[Linux-aus] geek feminism - from the other side

Eyal Lebedinsky eyal at eyal.emu.id.au
Tue Mar 1 19:38:19 EST 2011


Mmm. I resent the claim that men (which I am one) are somehow inferior
to women in IT. So far the discussion was a bit more balanced,
suggesting that equal talent should provide equal opportunity. I prefer
to avoid a pissing contest.

Like you, I have next to no experience working with women peers, but
this leads me to *not* have a preference, due to lack of (personal)
evidence.

About the term geek-feminism: So far I find (from my personal
encounters) that the term geek, of the hardcore variety, does not
describe the same thing for men and women.
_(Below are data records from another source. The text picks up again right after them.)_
Relaxed structures from a DFT study of interstitial Si in YSi (Cmcm)

They can include metastable forms and reference structures, such as a clean host or a free molecule. Learned potentials proposed many of the starting structures, and made any amorphous part.

A periodic cell (48 Si and 48 Y atoms), relaxed in r2SCAN:
96
Lattice="-8.57 -10.5623 0 8.57 -10.5623 0 -8.57 0 11.5222" pbc="T T T"
Y 0 -19.641 0.96
Si -4.285 -16.64 0.96
Si 0 -16.64 0.96
Y -2.143 -14.36 0.96
Y 2.143 -14.36 0.96
Si -6.428 -11.359 0.96
Si -2.142 -11.359 0.96
Si 2.142 -11.359 0.96
Si 6.428 -11.359 0.96
Y -4.285 -9.079 0.96
Y 0 -9.079 0.96
Y 4.285 -9.079 0.96
Si -4.285 -6.078 0.96
Si 0 -6.078 0.96
Y -2.143 -3.798 0.96
Y 2.142 -3.798 0.96
Si -2.143 -20.328 2.881
Y -2.142 -17.327 2.881
Si -4.285 -15.047 2.881
Si 0 -15.047 2.881
Y -8.57 -12.046 2.881
Y -4.285 -12.046 2.881
Y 0 -12.046 2.881
Y 4.285 -12.046 2.881
Si -6.428 -9.766 2.881
Si -2.143 -9.766 2.881
Si 2.142 -9.766 2.881
Y -6.428 -6.765 2.881
Y -2.143 -6.765 2.881
Y 2.142 -6.765 2.881
Si -4.285 -4.484 2.881
Si 0 -4.484 2.881
Y -4.285 -19.641 4.801
Si -4.285 -16.64 4.801
Si 0 -16.64 4.801
Y -6.427 -14.36 4.801
Y -2.143 -14.36 4.801
Si -10.713 -11.359 4.801
Si -6.428 -11.359 4.801
Si -2.142 -11.359 4.801
Si 2.143 -11.359 4.801
Y -8.57 -9.079 4.801
Y -4.285 -9.079 4.801
Y 0 -9.079 4.801
Si -4.285 -6.078 4.801
Si 0 -6.078 4.801
Y -6.428 -3.798 4.801
Y -2.143 -3.798 4.801
Y -6.428 -17.327 6.721
Y -2.143 -17.327 6.721
Si -8.57 -15.047 6.721
Si -4.285 -15.047 6.721
Y -8.57 -12.046 6.721
Y -4.285 -12.046 6.721
Y 0 -12.046 6.721
Si -10.713 -9.766 6.721
Si -6.428 -9.766 6.721
Si -2.143 -9.766 6.721
Si 2.142 -9.766 6.721
Y -6.428 -6.765 6.721
Y -2.143 -6.765 6.721
Si -8.57 -4.484 6.721
Si -4.285 -4.484 6.721
Y -4.285 -1.483 6.721
Si -8.57 -16.64 8.642
Si -4.285 -16.64 8.642
Y -10.713 -14.36 8.642
Y -6.428 -14.36 8.642
Y -2.143 -14.36 8.642
Si -10.713 -11.359 8.642
Si -6.428 -11.359 8.642
Si -2.143 -11.359 8.642
Y -12.855 -9.079 8.642
Y -8.57 -9.079 8.642
Y -4.285 -9.079 8.642
Y 0 -9.079 8.642
Si -8.57 -6.078 8.642
Si -4.285 -6.078 8.642
Y -6.428 -3.798 8.642
Si -6.428 -0.797 8.642
Y -10.713 -17.327 10.562
Y -6.428 -17.327 10.562
Si -8.57 -15.047 10.562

Somehow, the two camps have
distinct character, and the two do not necessarily mix well.

cheers
	Eyal

On 01/03/2011 08:46, Peter Miller wrote:
> Hi,
> 
> It may not necessarily be obvious, but I like working with women.  They
> are at least as good as their male counterparts, and they usually work
> far better in teams than males.  Given a chance, I will preferentially
> hire women... which I have had the opportunity to do exactly once in
> over 30 years (for lack of female applicants).  In 7 years, only Silvia
> has ever come to codecon.
> 
> I realised a while back that everything I had thought of doing was,
> well, "fatherly", literally a patron... and the last thing women want is
> a patron... to be patronised.  Leaving me out of ideas.  So when Geek
> Girl Dinners got started, I cheered -- from afar -- staying away
> appeared to be more helpful.
> 
> I read the abstracts for some of the books cited, and they all appear to
> either (a) document the existence of the problem, or (b) document some
> education system successes.  None appear to address the industry as it
> is today.
> 
> So, from my side of the chasm: what can a software engineer,
> not-a-teacher, not-a-lecturer, bloke do to further the cause?